But this isn't a play about ethical quandaries, it's about the very basics of fatherhood. About the right to change yourself and the need to stay the same. And crucially, it's about lies and truth. Because we can only have got to scene one thanks to the father's long-term lies to the son who thought his mother died at birth. But of course this son now knows that was not so. So Father confesses: she was killed in a car crash along with their first child, a son. And the current son – I hope you're following – was cloned from him, mad scientist-style. Except that also turns out to be a lie.

Each stage of this play advances by unravelling the lies of the previous stage. There was no car crash. The first son is alive and he turns up, all brooding, rottweiler menace. Not surprising, after he was cruelly neglected by his drunken father and taken into care.

Not a bad premise, you'll be saying. Plenty of meat here, I can see this hotting up nicely. But the problem is that the setting, the dialogue and frankly everything else is so etiolated, so starved of texture and colour and humanity that it's hard to care. It's impossible. Yes, Michael Gambon and Daniel Craig (playing a full range of clones) give it everything they've got. But it's more a bravura acting display than anything approachably human.

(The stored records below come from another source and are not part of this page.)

DFT results

MACE-MPA-0 (machine-learned potential) predicts that Ni2GeSi (Pmc21) (-1.5% uniaxial strain along [100]) has a volume of 12.8 Å³ per atom.
PET-OMat-S (machine-learned potential) predicts that Nb2TiMoO8 (Pmmm) (remark: doubtful: it relaxed to a cell whose proportions differ from the given one's by over 8%) has a lowest optical phonon at the zone centre (negative if imaginary) of -171.8 cm⁻¹.
r²SCAN gives BaCaZr2O6 (Amm2, orthorhombic) (remark: doubtful: it includes the strain energy of another functional's geometry) a formation energy of -3.52 eV per atom.
As measured, AgF2 (Pbca) has a volume of 13.59 Å³/atom (diffraction). PBE+D3(BJ) predicts that silver(II) fluoride (P4_2/mnm, tetragonal) has a volume of 15.0 Å³ per atom.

Be-doped polar orthorhombic ZrO2 (Pca2₁) with Be on 3.12% of cation sites and charge-compensating vacancies on 1.56% of O sites ((001) film, -2% epitaxial strain, one Zr31BeO63 SQS supercell) was studied in r2SCAN+rVV10, where its mean Bader charge on Be atoms equals 1.76 e, its mean Bader charge on Zr atoms equals 2.69 e and its mean Bader charge on O atoms equals -1.35 e.
Within r2SCAN+rVV10, Be-doped polar orthorhombic Hf0.5Zr0.5O2 (Pca2₁) with Be on 3.12% of cation sites and charge-compensating vacancies on 1.56% of O sites ((001) film, 0% epitaxial strain, one Zr16Hf15BeO63 SQS supercell) is found to have a mean Bader charge on Be atoms of 1.76 e, a mean Bader charge on Hf atoms of 2.73 e, a mean Bader charge on Zr atoms of 2.69 e and a mean Bader charge on O atoms of -1.36 e.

TiLiCsAs$_2$ (space group I$\bar{4}$m2); the study of doping limits (r2SCAN+rVV10, against HSE06's band edges); p-type pinning level E$_{pin}$ − E$_{VBM}$ 0.29 eV; n-type doping limit below the CBM -0.13 eV
SnIn$_2$CdN$_4$ (space group Pmc2$_1$); the study of doping limits (r2SCAN+rVV10, against HSE06's band edges); p-type pinning level E$_{pin}$ − E$_{VBM}$ 1.98 eV; n-type doping limit below the CBM -1.84 eV
delafossite CuPrO$_2$; the study of doping limits (r2SCAN, against HSE06's band edges); p-type pinning level E$_{pin}$ − E$_{VBM}$ 0.39 eV
In2GaAs3 (space group I-4m2); the study of doping limits (r2SCAN, against HSE06's band edges); p-type pinning level E$_{pin}$ − E$_{VBM}$ -0.68 eV; n-type doping limit below the CBM -1.03 eV
normal spinel magnesium orthostannate (space group Fd$\bar{3}$m); the study of doping limits (r2SCAN, against HSE06's band edges); p-type pinning level E$_{pin}$ − E$_{VBM}$ 1.87 eV; n-type doping limit below the CBM -0.85 eV
otavite (cadmium carbonate); the study of doping limits (r2SCAN, against HSE06's band edges); p-type pinning level E$_{pin}$ − E$_{VBM}$ 0.39 eV; n-type doping limit below the CBM 0.51 eV
Nb$_2$SrO$_4$ (space group Pmmn); the study of doping limits (r2SCAN, against HSE06's band edges); p-type pinning level E$_{pin}$ − E$_{VBM}$ -1.81 eV; n-type doping limit below the CBM 0.33 eV
Mg4Se3S (space group P-6m2); the study of doping limits (r2SCAN+rVV10, against HSE06's band edges); p-type pinning level E$_{pin}$ − E$_{VBM}$ -0.28 eV; n-type doping limit below the CBM 0.58 eV
ZnHgAs$_2$P$_2$ (space group P2$_1$/c); the study of doping limits (r2SCAN, against HSE06's band edges); p-type pinning level E$_{pin}$ − E$_{VBM}$ -0.36 eV
Ca3Sn2Se5 (space group I4/mmm); the study of doping limits (r2SCAN+rVV10, against HSE06's band edges); p-type pinning level E$_{pin}$ − E$_{VBM}$ -1.40 eV; n-type doping limit below the CBM 0.35 eV
Mg2SiTe4 (space group I-4); the study of doping limits (r2SCAN+rVV10, against HSE06's band edges); p-type pinning level E$_{pin}$ − E$_{VBM}$ 0.38 eV; n-type doping limit below the CBM 0.48 eV; lower of the n-type and p-type doping limits 0.38 eV
rock-salt calcium telluride; the study of doping limits (r2SCAN+rVV10, against HSE06's band edges); p-type pinning level E$_{pin}$ − E$_{VBM}$ -0.63 eV; n-type doping limit below the CBM -1.17 eV; larger of the n-type and p-type doping limits -0.63 eV
ordered Mg$_{0.5}$Zn$_{0.5}$Te (space group I$\bar{4}$2d); the study of doping limits (r2SCAN+rVV10, against HSE06's band edges); p-type pinning level E$_{pin}$ − E$_{VBM}$ -0.07 eV; n-type doping limit below the CBM 0.51 eV; larger of the n-type and p-type doping limits 0.51 eV
CuP$_{15}$ (space group P2$_1$); the study of doping limits (r2SCAN, against HSE06's band edges); p-type pinning level E$_{pin}$ − E$_{VBM}$ 0.86 eV; n-type doping limit below the CBM 0.68 eV; lower of the n-type and p-type doping limits 0.68 eV
Ga2SeS (space group R3m); the study of doping limits (r2SCAN+rVV10, against HSE06's band edges); p-type pinning level E$_{pin}$ − E$_{VBM}$ -0.64 eV
2H-CuYO$_2$; the study of doping limits (r2SCAN, against HSE06's band edges); p-type pinning level E$_{pin}$ − E$_{VBM}$ -0.04 eV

Caryl Churchill has marked out territory as a writer who creates perfect half-sentences, unfinished ideas (all quite clearly demonstrated in the text like a musical score). But her technique is so perfect that you can see the actors, as though they are playing the most fiendish of Bach fugues, moving between these half lines, criss-crossing and swerving and stopping and starting until it all slots together perfectly. You start to feel that the whole thing is being delivered as a set of half-lines, neither of the players really showing any intent to complete the unfinished thought. In Stephen Daldry's production, there's no passion, just speed and finesse. It's magnificent but it's not a play.